#### Work instruction:
Using the article on opium in Myanmar, answer these questions.
1. On what date was the article posted?
2. What percentage of all illicit opium on the world market comes from the Wa area, according to Mr. Bouvier?
3. Which two powerful painkillers does the article name as derived from opium?

#### Text under study:
Couple working to weaken opium's grip 
Posted by ajones -- July 9, 2001
Reprinted from the Worcester Telegram & Gazette, by Emilie Astell
Clark University graduate Robert J. Bouvier likes to joke that he and his wife, Ioana, met over opium.
Their initial meeting wasn't quite that exotic, though their work has an international flair: The two share a deep understanding of the grim influence opium cultivation has on the lives of villagers in a northeastern region of Myanmar, formerly Burma.
If it were not for the need to grow a crop easily exchanged for food, Mr. Bouvier said, men in the Wa Special Zone of Myanmar would not become addicted to the opiate, and some women and girls would not have to turn to prostitution and sweatshops to survive.
“The Wa area accounts for 10 percent of all illicit opium on the world market,” Mr. Bouvier said.
Opium is an addictive drug prepared from the juice of unripe seed capsules of the opium poppy, Papaver somniferum, which has grayish-green leaves and large white or purple flowers. Powerful painkillers, such as morphine and codeine, are derived from opium.

#### Data for review:
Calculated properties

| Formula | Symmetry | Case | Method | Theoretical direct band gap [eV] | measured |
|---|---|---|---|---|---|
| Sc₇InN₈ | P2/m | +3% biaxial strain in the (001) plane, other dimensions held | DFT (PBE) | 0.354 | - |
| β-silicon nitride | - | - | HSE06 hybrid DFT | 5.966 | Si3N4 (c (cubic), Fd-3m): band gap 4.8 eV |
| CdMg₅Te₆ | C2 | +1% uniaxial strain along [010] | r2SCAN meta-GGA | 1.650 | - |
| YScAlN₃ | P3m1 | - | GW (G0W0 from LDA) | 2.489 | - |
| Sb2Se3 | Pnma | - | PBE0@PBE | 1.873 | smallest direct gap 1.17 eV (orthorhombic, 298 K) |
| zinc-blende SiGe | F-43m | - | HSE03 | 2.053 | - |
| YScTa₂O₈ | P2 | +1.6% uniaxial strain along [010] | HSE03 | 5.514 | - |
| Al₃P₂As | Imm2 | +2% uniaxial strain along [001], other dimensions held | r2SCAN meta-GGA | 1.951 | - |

* * *

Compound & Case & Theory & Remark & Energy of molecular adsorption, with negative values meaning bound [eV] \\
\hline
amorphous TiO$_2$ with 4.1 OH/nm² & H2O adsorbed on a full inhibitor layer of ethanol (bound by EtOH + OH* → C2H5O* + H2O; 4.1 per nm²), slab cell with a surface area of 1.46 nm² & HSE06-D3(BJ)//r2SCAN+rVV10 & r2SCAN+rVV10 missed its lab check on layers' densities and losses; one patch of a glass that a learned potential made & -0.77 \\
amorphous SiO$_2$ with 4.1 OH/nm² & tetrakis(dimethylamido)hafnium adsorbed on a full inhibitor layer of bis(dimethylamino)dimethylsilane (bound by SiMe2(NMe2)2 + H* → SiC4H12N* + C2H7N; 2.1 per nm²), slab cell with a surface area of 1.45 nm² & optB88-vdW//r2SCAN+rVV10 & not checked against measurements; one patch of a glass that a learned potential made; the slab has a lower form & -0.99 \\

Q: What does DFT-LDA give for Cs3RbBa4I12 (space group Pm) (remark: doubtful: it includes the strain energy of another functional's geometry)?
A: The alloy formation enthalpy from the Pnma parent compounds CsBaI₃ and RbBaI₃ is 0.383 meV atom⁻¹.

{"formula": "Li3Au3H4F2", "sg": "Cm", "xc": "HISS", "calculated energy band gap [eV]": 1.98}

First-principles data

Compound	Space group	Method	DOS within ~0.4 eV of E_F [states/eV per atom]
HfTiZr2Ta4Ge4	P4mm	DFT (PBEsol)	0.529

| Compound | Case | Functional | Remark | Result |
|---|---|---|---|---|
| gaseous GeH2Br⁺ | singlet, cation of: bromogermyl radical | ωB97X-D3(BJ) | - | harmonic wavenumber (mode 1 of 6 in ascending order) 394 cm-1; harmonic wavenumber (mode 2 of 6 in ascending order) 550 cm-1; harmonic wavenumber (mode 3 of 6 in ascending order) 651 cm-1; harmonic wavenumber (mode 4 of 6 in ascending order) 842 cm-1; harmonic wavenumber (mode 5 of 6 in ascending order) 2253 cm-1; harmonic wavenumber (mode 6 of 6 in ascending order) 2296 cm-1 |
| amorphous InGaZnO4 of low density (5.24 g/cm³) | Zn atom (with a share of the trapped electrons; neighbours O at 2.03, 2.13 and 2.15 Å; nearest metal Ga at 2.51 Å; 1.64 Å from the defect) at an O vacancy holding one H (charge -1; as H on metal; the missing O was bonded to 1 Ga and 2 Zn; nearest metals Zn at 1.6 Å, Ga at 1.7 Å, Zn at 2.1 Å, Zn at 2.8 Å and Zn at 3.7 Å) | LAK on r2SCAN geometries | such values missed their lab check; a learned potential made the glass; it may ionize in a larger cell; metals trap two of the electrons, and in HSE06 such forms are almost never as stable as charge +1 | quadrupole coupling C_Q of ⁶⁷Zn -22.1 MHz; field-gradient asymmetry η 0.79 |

#### Result of this exercise:
1. July 9, 2001
2. 10 percent
3. Morphine and codeine